Due Diligence Always Pays Off
As any business owner will attest, business can be hard.
Securing new customers; meeting the needs of existing clients; ensuring processes are being adhered to; staff are getting paid and well managed, all the while trying to turn a profit.
It’s no wonder so much time and ink is spent on advisory articles, with experts offering sage insights into how businesses can improve their cash flow, enhance employee engagement and so forth.
One crucial area, however, is overlooked time and again. I’m talking about customer due diligence (CDD).
While the 2007 Regulations highlight the importance of CDD as a means of identifying suspicious transactions on the part of their customers, in terms of money laundering and so forth, the benefits go far beyond simple compliance.
Indeed, effective CDD can be the difference between the success and failure of your business.
In its simplest form, due diligence is a set of processes utilised by a business to get a better understanding of a potential client, their regular business patterns, that they are who they say they are, etc.
In all financial transactions – and that means selling goods or services to someone else - it is imperative to know precisely who you are dealing with.
Beyond the issues of money laundering, failing to do so can result in cancelled production orders and missed payments.
For many of Britain’s small businesses, a client’s decision to renege on a large order - for which you have invested heavily in labour, materials and so on - can be enough to kill your business.
In the 2014 comedy, Horrible Bosses 2, this is exactly what happens when an ambitious start-up’s competitor attempts to put them out of business. While the Hollywood hit then descends into madness, you can be sure it occurs in real life daily across the country.
Today, the banks and other financial ‘institutions’ primarily use complex and expensive credit-scoring systems and other such impersonal methods for assessing credit, where the decision to lend is based on a set of numbers going a number of years back that are intended to offer a clear picture of the kind of person you are, and the level of risk lending poses to you.
While they may work nine times out of 10, there is always the 10th time and that is why Judging the integrity of a borrower - or in the case of a business, a new customer - is surely a crucial item of customer due diligence.
This isn’t something that can be done from your office, through the screen of your laptop. You need to meet the customer and get a feel for them and their business.

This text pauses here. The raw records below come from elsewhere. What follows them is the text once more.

Relaxed structures from a DFT study of a free-standing (011) film of 8 cation layers cut from polar orthorhombic (Pca21) ZrO2; polar axis c, 1×2 cell, with 1 × (OH⁻ added on the positive face and H⁺ added on the negative face) per 76 Å² cell

They can include metastable forms, forms that only their symmetry keeps from distorting, and reference structures, such as a clean host or a free molecule. Many lattices were held, and may come from another functional. Learned potentials proposed many of the starting structures, and made any amorphous part.

A film (2 H, 65 O and 32 Zr atoms), relaxed in r2SCAN+rVV10:
99
Lattice="5.2732 0 0 0 14.3499 0 0 0 29.8" pbc="T T F"
H 0.349 13.352 7.001
O 5.271 14.006 7.603
O 4.12 1.805 9.417
O 4.116 8.751 9.41
Zr 0.183 0.154 9.482
O 1.405 1.831 9.46
O 1.385 8.881 9.512
O 1.083 5.337 9.671
O 3.795 4.744 9.842
Zr 0.22 7.223 9.786
O 0.937 12.421 9.816
O 3.615 11.53 9.876
Zr 0.1 3.431 9.96
Zr 0.08 10.545 9.964
Zr 2.827 1.648 11.037
O 4.017 14.132 11.003
Zr 2.857 8.844 11.091
Zr 2.515 12.523 11.218
O 1.383 0.094 11.319
Zr 2.59 5.349 11.282
O 4.121 7.002 11.253
O 1.456 7.234 11.432
O 1.674 3.436 11.538
O 1.695 10.54 11.618
O 4.446 2.872 11.673
O 4.547 9.891 11.704
O 3.898 12.306 12.895
O 3.837 5.143 13.003
Zr 5.112 14.238 12.959
O 1.282 12.614 13.146
O 3.325 1.023 13.168
O 1.224 5.418 13.223
Zr 5.107 7.074 13.181
Zr 0.169 3.605 13.327
O 3.295 8.223 13.275
Zr 0.195 10.794 13.311
O 0.742 1.565 13.673
O 0.719 8.765 13.791
O 4.1 3.347 14.832
O 4.086 10.551 14.814
Zr 2.837 12.433 14.793
Zr 2.515 1.709 14.926
Zr 2.793 5.244 14.885
O 1.492 3.589 15.009
Zr 2.499 8.918 14.992
O 1.475 10.824 15.015
O 4.602 13.652 14.956
O 4.558 6.471 15.082
O 1.914 6.941 15.542
O 1.944 14.098 15.497
O 3.838 1.539 16.566
O 3.845 8.745 16.617
Zr 0.149 14.309 16.732
O 1.206 1.787 16.778
Zr 5.116 3.409 16.787
O 3.346 4.642 16.849
O 1.208 9.014 16.843
Zr 5.102 10.612 16.751
O 3.348 11.873 16.806
Zr 0.154 7.16 16.853
O 0.714 5.153 17.277
O 0.717 12.334 17.284
O 4.052 14.08 18.326
Zr 2.766 1.661 18.416
O 4.062 6.924 18.414
Zr 2.78 8.833 18.467
Zr 2.461 12.479 18.53
O 1.407 0.01 18.608
Zr 2.454 5.322 18.555
O 1.439 7.192 18.629
O 4.544 2.816 18.688
O 4.528 10.118 18.692
O 1.851 3.33 19.054
O 1.886 10.539 19.116
O 3.825 5.048 20.109
O 3.814 12.357 20.179
Zr 5.103 14.175 20.155
O 3.338 1.025 20.376
O 1.249 5.382 20.44
Zr 5.076 6.94 20.375
O 3.363 8.286 20.419
O 1.2 12.583 20.44
Zr 0.091 3.535 20.607
Zr 0.059 10.73 20.583
O 0.726 1.516 20.865
O 0.709 8.745 20.883
Zr 2.703 12.377 21.95
Zr 2.427 1.69 22.011
O 3.923 3.224 22.031
Zr 2.766 5.231 21.956
Zr 2.391 8.891 22.029
O 3.892 10.513 22.04
O 4.538 6.24 22.122
O 4.609 13.577 22.191
O 1.459 3.538 22.251
O 1.418 10.804 22.287
O 2.119 7.053 22.714
H 0.078 13.727 22.799
O 2.071 14.162 22.771

A film (2 H, 65 O and 32 Zr atoms), relaxed in r2SCAN+rVV10:
99
Lattice="5.2732 0 0 0 14.3499 0 0 0 29.9" pbc="T T F"
H 4.72 7.179 7.001
O 5.183 6.75 7.721
O 4.121 1.597 9.487
O 4.099 8.947 9.501
O 1.394 1.727 9.595
Zr 0.16 7.296 9.594
O 1.381 8.973 9.553
O 1.03 12.511 9.765
Zr 0.223 0.079 9.856
O 0.933 5.261 9.936
O 3.737 11.832 9.939
O 3.609 4.359 10.009
Zr 0.075 3.39 10.052
Zr 0.078 10.577 10.052
O 4.016 6.953 11.127
Zr 2.81 8.807 11.139
Zr 2.856 1.683 11.174
O 4.097 14.163 11.297
Zr 2.505 5.356 11.355
Zr 2.561 12.517 11.359
O 1.434 0.076 11.514
O 1.387 7.268 11.454
O 1.658 10.595 11.628
O 1.695 3.365 11.725
O 4.559 2.702 11.795
O 4.452 9.993 11.77
O 3.89 5.126 13.018
Zr 5.103 7.06 13.094
O 3.833 12.3 13.057
Zr 5.097 14.249 13.226
O 3.29 1.035 13.343
O 1.272 5.434 13.266
O 3.309 8.188 13.29
O 1.22 12.584 13.287
Zr 0.189 3.611 13.416
Zr 0.159 10.767 13.409
O 0.732 8.74 13.792
O 0.708 1.57 13.885
O 4.09 3.367 14.92
Zr 2.838 5.258 14.926
O 4.074 10.513 14.91
Zr 2.782 12.403 14.937
Zr 2.494 8.868 15.043
Zr 2.501 1.741 15.068
O 1.482 3.633 15.108
O 4.592 6.485 15.088
O 1.464 10.767 15.103
O 4.558 13.614 15.13
O 1.934 6.922 15.626
O 1.914 14.095 15.609
O 3.84 1.543 16.678
O 3.827 8.722 16.691
Zr 5.094 10.583 16.849
O 1.208 1.806 16.903
Zr 5.105 3.42 16.873
O 3.352 4.677 16.922
Zr 0.134 7.132 16.902
O 1.189 8.978 16.905
O 3.321 11.819 16.919
Zr 0.152 14.318 16.868
O 0.704 5.148 17.382
O 0.704 12.319 17.37
O 4.041 14.063 18.433
Zr 2.762 1.663 18.533
O 4.052 6.922 18.491
Zr 2.764 8.811 18.539
Zr 2.45 5.326 18.641
Zr 2.442 12.455 18.633
O 1.423 7.185 18.709
O 1.397 14.347 18.712
O 4.535 2.824 18.783
O 4.519 10.089 18.783
O 1.852 3.332 19.162
O 1.866 10.515 19.199
O 3.819 5.047 20.193
O 3.796 12.336 20.279
Zr 5.092 14.159 20.265
Zr 5.063 6.933 20.448
O 3.332 1.015 20.48
O 1.248 5.386 20.534
O 3.344 8.273 20.503
O 1.182 12.559 20.533
Zr 0.084 3.539 20.698
Zr 0.042 10.704 20.676
O 0.717 1.511 20.952
O 0.694 8.727 20.985
Zr 2.761 5.229 22.05
Zr 2.688 12.358 22.049
Zr 2.41 1.687 22.108
O 3.91 3.22 22.118
Zr 2.385 8.874 22.123
O 3.882 10.496 22.142
O 4.534 6.231 22.203
O 1.446 3.534 22.345
O 4.597 13.56 22.293
O 1.406 10.786 22.378
O 2.123 7.044 22.828
H 0.069 13.706 22.899
O 2.055 14.15 22.855

A film (2 H, 65 O and 32 Zr atoms), relaxed in r2SCAN+rVV10:
99
Lattice="5.2732 0 0 0 14.3499 0 0 0 29.9" pbc="T T F"
H 0.357 13.362 6.992
O 5.266 14.007 7.596
O 4.114 1.8 9.403
O 4.126 8.774 9.378
Zr 0.18 0.156 9.475
O 1.401 1.831 9.45
O 1.396 8.901 9.483
O 1.057 5.346 9.655
O 3.764 4.703 9.831
Zr 0.227 7.248 9.751
O 0.944 12.432 9.806
Zr 0.09 3.424 9.946
O 3.618 11.539 9.873
Zr 0.084 10.562 9.95
Zr 2.822 1.648 11.03
O 4.015 14.137 11
Zr 2.862 8.858 11.061
O 4.111 7.004 11.203
Zr 2.516 12.537 11.217
O 1.38 0.101 11.315
Zr 2.576 5.355 11.258
O 1.446 7.254 11.405
O 1.667 3.439 11.527
O 1.699 10.546 11.605
O 4.452 2.85 11.665
O 4.553 9.891 11.687
O 3.903 12.314 12.889
O 3.842 5.145 12.962
Zr 5.109 14.246 12.968
Zr 5.105 7.082 13.135
O 1.286 12.623 13.137
O 3.317 1.02 13.17
O 1.229 5.426 13.19
O 3.294 8.213 13.241
Zr 0.168 3.61 13.302
Zr 0.2 10.802 13.296
O 0.74 1.577 13.673
O 0.717 8.762 13.769
O 4.081 3.353 14.803
Zr 2.792 5.249 14.843
O 4.091 10.551 14.793
Zr 2.848 12.445 14.794
Zr 2.504 1.71 14.927
O 1.472 3.607 15
O 4.568 6.453 15.041
Zr 2.502 8.926 14.956
O 1.484 10.826 14.992
O 4.608 13.66 14.962
O 1.916 6.934 15.519
O 1.947 14.108 15.501
O 3.845 1.55 16.561
O 3.849 8.729 16.565
Zr 5.109 3.416 16.737
Zr 5.11 10.613 16.739
O 1.212 1.814 16.785
O 3.337 4.66 16.825
Zr 0.152 7.16 16.8
O 1.212 9.002 16.793
O 3.357 11.861 16.794
Zr 0.153 14.318 16.772
O 0.71 5.153 17.279
O 0.714 12.333 17.265
Zr 2.79 1.646 18.418
O 4.04 6.924 18.371
Zr 2.767 8.848 18.41
O 4.067 14.102 18.358
Zr 2.447 5.331 18.522
Zr 2.468 12.511 18.515
O 1.443 0.016 18.579
O 1.41 7.197 18.605
O 4.563 2.86 18.657
O 4.548 10.031 18.657
O 1.89 3.362 19.091
O 1.861 10.523 19.06
O 3.874 5.081 20.096
O 3.846 12.235 20.07
Zr 5.051 6.989 20.28
Zr 5.09 14.123 20.302
O 3.366 1.093 20.376
O 3.333 8.288 20.369
O 1.269 12.576 20.414
Zr 0.147 3.525 20.526
O 1.254 5.428 20.479
Zr 0.113 10.728 20.539
O 0.743 1.54 20.848
O 0.743 8.707 20.884
Zr 2.848 5.123 21.894
Zr 2.799 12.447 21.928
Zr 2.426 1.69 22.009
O 3.95 3.323 22.011
Zr 2.462 8.959 22.001
O 3.952 10.439 22.021
O 4.406 6.477 22.145
O 4.554 13.456 22.074
O 1.464 3.562 22.249
O 1.487 10.737 22.219
O 2.135 14.22 22.733
O 1.9 7 22.845
H 0.928 6.876 22.908

A film (2 H, 65 O and 32 Zr atoms), relaxed in r2SCAN+rVV10:
99
Lattice="5.2732 0 0 0 14.3499 0 0 0 31.9" pbc="T T F"
H 0.335 6.155 7.016
O 0.088 6.846 7.629
O 1.576 9.008 9.43
Zr 0.331 7.306 9.504
O 4.322 9.012 9.516
O 4.247 1.416 9.557
O 1.483 1.592 9.633
O 1.554 12.374 9.575
O 4.316 12.378 9.629
O 3.743 4.343 9.802
O 1.026 5.191 9.814
Zr 0.362 10.683 9.896
Zr 0.368 14.176 9.917
Zr 0.197 3.248 10.006
O 4.154 6.949 11.027
Zr 2.942 8.839 11.03
Zr 2.633 5.238 11.139
Zr 2.962 1.542 11.179
Zr 2.975 12.411 11.158
O 1.543 7.237 11.298
O 1.802 14.144 11.413
O 1.696 10.604 11.518
O 4.319 10.568 11.488
O 4.422 14.123 11.513
O 1.781 3.32 11.607
O 4.565 2.787 11.728
O 3.918 5.13 12.925
Zr 5.199 7 12.918
O 3.479 8.454 13.075
O 1.288 5.397 13.154
O 3.665 12.384 13.204
Zr 0.053 10.721 13.32
O 3.353 1.132 13.374
Zr 0.234 3.569 13.351
O 1.011 12.485 13.408
O 0.799 8.756 13.519
Zr 5.106 14.204 13.54
O 0.787 1.602 13.709
Zr 2.841 5.222 14.764
O 4.183 3.38 14.931
O 4.526 6.62 14.881
Zr 2.508 8.853 14.862
O 4.051 10.527 14.884
O 1.585 3.576 15.025
Zr 2.595 12.411 14.955
Zr 2.481 1.662 15.087
O 1.425 10.657 15.073
O 4.192 13.857 15.335
O 1.88 6.936 15.352
O 1.542 14.131 15.384
O 3.754 8.704 16.564
Zr 0.102 7.062 16.665
O 3.394 4.904 16.764
O 1.117 8.872 16.822
Zr 5.06 10.532 16.753
O 3.648 1.639 16.894
Zr 5.023 3.44 16.892
O 3.282 11.848 16.903
O 1.02 1.805 16.965
Zr 0.026 14.332 17.067
O 0.763 5.168 17.182
O 0.64 12.284 17.245
O 4.05 6.932 18.302
Zr 2.689 8.746 18.382
Zr 2.47 5.173 18.527
O 1.633 14.217 18.519
Zr 2.34 12.298 18.602
O 1.406 7.075 18.695
O 4.388 10.063 18.668
Zr 2.636 1.654 18.774
O 4.176 3.399 18.786
O 4.184 14.236 18.773
O 1.592 3.412 19.062
O 1.699 10.358 19.083
Zr 5.037 6.919 20.07
O 3.575 12.195 20.31
O 3.435 5.569 20.351
O 3.402 8.393 20.401
O 0.875 12.345 20.382
O 0.921 1.398 20.561
Zr 5.061 10.481 20.618
O 3.62 1.633 20.696
Zr 5.217 3.29 20.713
O 0.815 5.319 20.721
Zr 4.94 14.088 20.754
O 0.628 8.509 20.993
Zr 2.322 12.246 21.933
Zr 2.364 8.81 22.041
Zr 2.489 5.055 22.062
O 1.468 3.257 22.199
O 3.695 10.43 22.176
Zr 2.28 1.277 22.311
O 4.079 3.923 22.258
O 1.178 10.585 22.28
O 3.634 13.891 22.265
O 1.113 13.91 22.364
O 2.515 6.972 22.84
O 2.65 1.562 24.205
H 2.462 2.208 24.884

Relaxed structures from a DFT study of the reaction C-H* + HfCl4 → C-HfCl3* + HCl (ligand exchange on a hydrogen-ended surface) on diamond(111), with one H on each top C atom

They can include metastable forms and reference structures, such as a clean host or a free molecule. Learned potentials proposed many of the starting structures, and made any amorphous part.

A slab (C96H32), relaxed in r2SCAN+rVV10 with the first 48 atoms held:
128
Lattice="10.0616 0 0 -5.0308 8.7136 0 0 0 25" pbc="T T F"
H 1.258 0.726 6
H 3.773 0.726 6
H 6.288 0.726 6
H 8.804 0.726 6
H 0 2.905 6
H 2.515 2.905 6
H 5.031 2.905 6
H 7.546 2.905 6
H -1.258 5.083 6
H 1.258 5.083 6
H 3.773 5.083 6
H 6.288 5.083 6
H -2.515 7.261 6
H 0 7.261 6
H 2.515 7.261 6
H 5.031 7.261 6
C 1.258 0.726 7.101
C 3.773 0.726 7.101
C 6.288 0.726 7.101
C 8.804 0.726 7.101
C 0 2.905 7.101
C 2.515 2.905 7.101
C 5.031 2.905 7.101
C 7.546 2.905 7.101
C -1.258 5.083 7.101
C 1.258 5.083 7.101
C 3.773 5.083 7.101
C 6.288 5.083 7.101
C -2.515 7.261 7.101
C 0 7.261 7.101
C 2.515 7.261 7.101
C 5.031 7.261 7.101
C 0 0 7.615
C 2.515 0 7.615
C 5.031 0 7.615
C 7.546 0 7.615
C -1.258 2.178 7.615
C 1.258 2.178 7.615
C 3.773 2.178 7.615
C 6.288 2.178 7.615
C -2.515 4.357 7.615
C 0 4.357 7.615
C 2.515 4.357 7.615
C 5.031 4.357 7.615
C -3.773 6.535 7.615
C -1.258 6.535 7.615
C 1.258 6.535 7.615
C 3.773 6.535 7.615
C 0 0 9.155
C 2.515 0 9.155
C 5.031 0 9.155
C 7.546 0 9.155
C -1.258 2.178 9.155
C 1.258 2.178 9.155
C 3.773 2.179 9.155
C 6.288 2.178 9.155
C -2.516 4.357 9.155
C 0 4.357 9.155
C 2.515 4.357 9.155
C 5.031 4.357 9.155
C -3.773 6.535 9.155
C -1.258 6.535 9.155
C 1.258 6.535 9.155
C 3.773 6.535 9.155
C 0 1.452 9.667
C 2.515 1.453 9.667
C 5.031 1.452 9.667
C 7.546 1.452 9.667
C -1.258 3.631 9.667
C 1.258 3.631 9.667
C 3.773 3.631 9.667
C 6.288 3.631 9.667
C -2.515 5.809 9.667
C 0 5.809 9.667
C 2.515 5.809 9.667
C 5.031 5.809 9.667
C -3.773 7.988 9.667
C -1.258 7.988 9.667
C 1.258 7.987 9.667
C 3.773 7.987 9.668
C 0 1.452 11.215
C 2.515 1.452 11.215
C 5.031 1.452 11.215
C 7.546 1.452 11.215
C -1.258 3.631 11.215
C 1.257 3.631 11.215
C 3.773 3.631 11.215
C 6.288 3.631 11.215
C -2.516 5.809 11.215
C 0 5.809 11.215
C 2.515 5.809 11.215
C 5.031 5.809 11.215
C -3.773 7.988 11.215
C -1.258 7.988 11.215
C 1.258 7.987 11.215
C 3.773 7.988 11.215
C 1.257 0.726 11.702
C 3.773 0.726 11.702
C 6.289 0.726 11.702
C 8.804 0.726 11.702
C 0 2.904 11.702
C 2.515 2.905 11.702
C 5.031 2.905 11.702
C 7.546 2.905 11.702
C -1.258 5.083 11.702
C 1.258 5.083 11.702
C 3.773 5.083 11.702
C 6.289 5.083 11.702
C -2.516 7.261 11.702
C 0 7.262 11.702
C 2.515 7.261 11.702
C 5.031 7.262 11.702
H 1.257 0.727 12.806
H 3.773 0.726 12.806
H 6.289 0.725 12.806
H 8.802 0.725 12.806
H -0.001 2.905 12.806
H 2.516 2.905 12.806
H 5.031 2.905 12.806
H 7.547 2.906 12.806
H -1.258 5.084 12.806
H 1.257 5.082 12.806
H 3.773 5.082 12.806
H 6.288 5.083 12.806
H -2.516 7.261 12.806
H 0 7.261 12.806
H 2.515 7.261 12.806
H 5.031 7.262 12.806

A slab (C96Cl4H32Hf), relaxed in r2SCAN+rVV10 with the first 48 atoms held:
133
Lattice="10.0616 0 0 -5.0308 8.7136 0 0 0 25" pbc="T T F"
H 1.258 0.726 6
H 3.773 0.726 6
H 6.288 0.726 6
H 8.804 0.726 6
H 0 2.905 6
H 2.515 2.905 6
H 5.031 2.905 6
H 7.546 2.905 6
H -1.258 5.083 6
H 1.258 5.083 6
H 3.773 5.083 6
H 6.288 5.083 6
H -2.515 7.261 6
H 0 7.261 6
H 2.515 7.261 6
H 5.031 7.261 6
C 1.258 0.726 7.101
C 3.773 0.726 7.101
C 6.288 0.726 7.101
C 8.804 0.726 7.101
C 0 2.905 7.101
C 2.515 2.905 7.101
C 5.031 2.905 7.101
C 7.546 2.905 7.101
C -1.258 5.083 7.101
C 1.258 5.083 7.101
C 3.773 5.083 7.101
C 6.288 5.083 7.101
C -2.515 7.261 7.101
C 0 7.261 7.101
C 2.515 7.261 7.101
C 5.031 7.261 7.101
C 0 0 7.615
C 2.515 0 7.615
C 5.031 0 7.615
C 7.546 0 7.615
C -1.258 2.178 7.615
C 1.258 2.178 7.615
C 3.773 2.178 7.615
C 6.288 2.178 7.615
C -2.515 4.357 7.615
C 0 4.357 7.615
C 2.515 4.357 7.615
C 5.031 4.357 7.615
C -3.773 6.535 7.615
C -1.258 6.535 7.615
C 1.258 6.535 7.615
C 3.773 6.535 7.615
C 0 0 9.155
C 2.515 0 9.155
C 5.03 0 9.155
C 7.546 0 9.155
C -1.258 2.178 9.155
C 1.258 2.178 9.155
C 3.773 2.178 9.155
C 6.288 2.178 9.155
C -2.516 4.357 9.155
C 0 4.357 9.155
C 2.515 4.357 9.155
C 5.031 4.357 9.155
C -3.773 6.535 9.155
C -1.258 6.535 9.155
C 1.258 6.535 9.155
C 3.773 6.535 9.155
C 0 1.452 9.668
C 2.515 1.452 9.667
C 5.031 1.452 9.668
C 7.546 1.452 9.668
C -1.258 3.631 9.668
C 1.257 3.631 9.667
C 3.773 3.631 9.667
C 6.288 3.631 9.668
C -2.515 5.809 9.668
C 0 5.809 9.667
C 2.515 5.809 9.667
C 5.031 5.809 9.667
C -3.773 7.988 9.667
C -1.258 7.988 9.667
C 1.258 7.988 9.666
C 3.773 7.987 9.668
C 0 1.452 11.216
C 2.515 1.452 11.215
C 5.031 1.452 11.216
C 7.546 1.452 11.215
C -1.258 3.631 11.216
C 1.257 3.63 11.215
C 3.773 3.63 11.215
C 6.288 3.631 11.216
C -2.516 5.809 11.216
C 0 5.809 11.213
C 2.515 5.809 11.214
C 5.031 5.809 11.214
C -3.773 7.988 11.215
C -1.258 7.988 11.214
C 1.257 7.988 11.213
C 3.773 7.987 11.215
C 1.257 0.726 11.702
C 3.773 0.726 11.703
C 6.289 0.726 11.702
C 8.804 0.726 11.702
C 0 2.904 11.703
C 2.515 2.905 11.702
C 5.031 2.905 11.703
C 7.546 2.905 11.703
C -1.258 5.083 11.702
C 1.257 5.083 11.7
C 3.773 5.083 11.701
C 6.288 5.083 11.702
C -2.515 7.261 11.702
C 0 7.262 11.7
C 2.515 7.261 11.699
C 5.031 7.261 11.702
H 1.257 0.726 12.807
H 3.773 0.725 12.807
H 6.289 0.723 12.807
H 8.802 0.726 12.806
H 0 2.905 12.807
H 2.516 2.904 12.805
H 5.03 2.906 12.807
H 7.547 2.905 12.807
H -1.256 5.085 12.807
H 1.255 5.082 12.805
H 3.776 5.083 12.805
H 6.287 5.083 12.807
H -2.514 7.262 12.807
H -0.001 7.262 12.802
H 2.513 7.261 12.805
H 5.033 7.26 12.805
Cl 2.661 4.265 15.508
Cl 3.83 7.862 15.513
Cl 0.139 7.068 15.66
Hf 2.244 6.387 16.298
Cl 2.352 6.348 18.594

A slab (C96Cl4H32Hf), relaxed in r2SCAN+rVV10 with the first 48 atoms held:
133
Lattice="10.0616 0 0 -5.0308 8.7136 0 0 0 25" pbc="T T F"
H 1.258 0.726 6
H 3.773 0.726 6
H 6.288 0.726 6
H 8.804 0.726 6
H 0 2.905 6
H 2.515 2.905 6
H 5.031 2.905 6
H 7.546 2.905 6
H -1.258 5.083 6
H 1.258 5.083 6
H 3.773 5.083 6
H 6.288 5.083 6
H -2.515 7.261 6
H 0 7.261 6
H 2.515 7.261 6
H 5.031 7.261 6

Some readers may recall a time when local banks actively practiced this - visiting customers when considering a credit facility or loan.
In many instances the secondary finance market still offers this all important aspect of due diligence, especially where you have distribution through local agents, representatives of even franchisees.
We have built an incredibly successful franchise by developing a due diligence process that cuts out 99 percent of the risk for our franchisees and empowers them to confidently acquire new customers in a short time frame, sometimes in as little as 24 hours.
A core tenet of the IFG approach is very simple - don’t do business with anyone unless you have visited their place of business and made the all-important face-to-face judgment call.
If you change only one thing in your business this year, let it be this. Enhance your due diligence by not getting overly excited at the prospect of a new customer - take the time to visit them and learn more about them.
I can almost guarantee you the number of completed orders and timely payments will show at the end of your financial year.